What other parts do you consider comparable to this product?: Raspberry Pi, Raspberry Pi 2B, Dragonboard 410c

What were the biggest problems encountered?: Native compilation performance is bad. SSH disconnects over long run.

Detailed Review:

Raspberry pi over years have proved to be an ideal platform for educational and quick prototyping purpose.
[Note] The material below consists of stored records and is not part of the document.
L12 TaAl₃, constrained to the TaIr₃ lattice by GGA-PBE => density of states within about 0.2 eV of the Fermi level 0.514 states/eV per atom, mean Fermi velocity 5.873 10⁵ m/s
ordered TaTe₁.₅Se₀.₅, 2D form by r²SCAN (remark: doubtful: it includes the strain energy of another functional's geometry) => formation energy -0.48 eV/atom
WTi2 (I4/mmm) by EAM (force field) => volume 17.0 Å³/atom
paraelectric LiNbO₃ by HSE06@PBE => theoretical band gap 4.63 eV; vs experiment: LiNbO3 (phase not stated): band gap 4.19 eV (6 K, indirect, optical absorption)
ZnHfO₃ (#8) by SevenNet-l3i5 (machine-learned potential) => formation energy -2.54 eV/atom
HfTi₂Nb₂N₅ (#160) by MACE-MPA-0 (machine-learned potential) => volume 10.5 Å³/atom
Mg2ZnO3 (P-6m2), +2.4% uniaxial strain along [1-100] by MACE-MPA-0 (machine-learned potential) => volume 11.5 Å³/atom
Ga₃Al₃PSb₅ (#156) by GGA-PBE => formation energy -0.20 eV/atom
Heusler MnPd₂Sb by LDA (VWN) => theoretical band gap 0.00 eV
InGa3Al2P2As4 (P1) by PET-OMat-S (machine-learned potential) => volume 23.6 Å³/atom
ordered WS₀.₅Se₁.₅ (#156) by PET-OMat-S (machine-learned potential) (remark: doubtful: it includes the strain energy of another functional's geometry) => formation energy -0.59 eV/atom
GaSe, 2D form by PBE+D4 => theoretical smallest direct gap 2.230 eV
ordered AgCl₀.₂₅I₀.₇₅ (#8), at p = 0.5 GPa by SevenNet-l3i5 (machine-learned potential) => volume 33.9 Å³/atom
FePI (#31) by GW (G₀W₀@PBE) => theoretical band gap 0.66 eV
rutile MoO₂ (#136) by DFT-LDA => density of states within about 0.2 eV of the Fermi level 0.948 states/eV per atom, spin polarisation near the Fermi level 31.54 %, largest spin moment on one atom 1.077 μB
Fe₂NiCu (#8) by DFT-LDA => mean distance from the Fe site to its 12 nearest neighbours 2.461 Å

DFT-r2SCAN gives rhombohedral intermetallic Ir₅Pd₂ (R3̄m) a net magnetic moment of 0.00 μB/atom.
DFT-HSE06 gives tetragonal AlTi₁₅O₃₂ (aluminum titanium oxide) (I4̄m2) (remark: the magnetic order is undecided) a net magnetic moment of 0.02 μB/atom.
DFT-r2SCAN predicts that monoclinic SnAlInZnN₄ (Pc) has a net magnetic moment of 0.00 μB/atom.
r2SCAN+rVV10 gives rhombohedral In₃Nb₂O₄ (indium niobium oxide) (R3̄m) a net magnetic moment of 0.00 μB/atom.
r2SCAN+rVV10 gives rhombohedral AlSiSe (R3̄m) a net magnetic moment of 0.00 μB/atom.
r2SCAN+rVV10 gives monoclinic ordered AgAlTe₁.₅Se₀.₅ (C2) a net magnetic moment of 0.00 μB/atom.
DFT-r2SCAN gives orthorhombic LaAgSe (lanthanum silver selenide) (Pnma) a net magnetic moment of 0.00 μB/atom.
DFT-r2SCAN predicts that tetragonal ZnRh₃GeTe (P4/nmm) has a net magnetic moment of 0.00 μB/atom.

I was lucky enough to be selected as one for the roadtester for new Raspberry pi 3B+. My review basically is targeted towards the improvement over previous versions, benchmarking and ease of developing/running ML/AI frameworks such as tensorflow and ARM NN SDK.

 

The Rpi 3B+ arrived in box as shown below.

imageimage

 

The box contained a safety instruction with quick start manual and Rpi 3B+(ofcourse!).

image

Roadtest prerequisite:

I used the following for this roadtest:

  • Laptop running Ubuntu
  • 16 GB micro SD card with Raspbian stretch with desktop(version April 2018) for Raspberry pi
  • Ethernet cable, 5v-2.5A phone charger/adapter with micro USB cable.
  • Android phone with 802.11ac capabilities

 

Below is the image of Raspberry pi with micro SD card used.

image

 

 

 

 

{tabbedtable} Tab LabelTab Content
CPU

This Raspberry pi has SoC from Broadcom BCM2837B0, Cortex-A53 (ARMv8) 64-bit SoC clocked at 1.4GHz. The processor is encapsulated in a new package with a heat spreader for better thermal control (see below image).

image

 

Below is the console output from "/proc/cpuinfo",

processor      : 0
model name      : ARMv7 Processor rev 4 (v7l)
BogoMIPS        : 38.40
Features        : half thumb fastmult vfp edsp neon vfpv3 tls vfpv4 idiva idivt vfpd32 lpae evtstrm crc32
CPU implementer : 0x41
CPU architecture: 7
CPU variant    : 0x0
CPU part        : 0xd03
CPU revision    : 4

processor      : 1
model name      : ARMv7 Processor rev 4 (v7l)
BogoMIPS        : 38.40
Features        : half thumb fastmult vfp edsp neon vfpv3 tls vfpv4 idiva idivt vfpd32 lpae evtstrm crc32
CPU implementer : 0x41
CPU architecture: 7
CPU variant    : 0x0
CPU part        : 0xd03
CPU revision    : 4

processor      : 2
model name      : ARMv7 Processor rev 4 (v7l)
BogoMIPS        : 38.40
Features        : half thumb fastmult vfp edsp neon vfpv3 tls vfpv4 idiva idivt vfpd32 lpae evtstrm crc32
CPU implementer : 0x41
CPU architecture: 7
CPU variant    : 0x0
CPU part        : 0xd03
CPU revision    : 4

processor      : 3
model name      : ARMv7 Processor rev 4 (v7l)
BogoMIPS        : 38.40
Features        : half thumb fastmult vfp edsp neon vfpv3 tls vfpv4 idiva idivt vfpd32 lpae evtstrm crc32
CPU implementer : 0x41
CPU architecture: 7
CPU variant    : 0x0
CPU part        : 0xd03
CPU revision    : 4

Hardware        : BCM2835
Revision        : a020d3
Serial          : 00000000379948e6

As it can be seen hardware reported is BCM2835 instead of BCM2837 as it shown in previous versions of Rpi.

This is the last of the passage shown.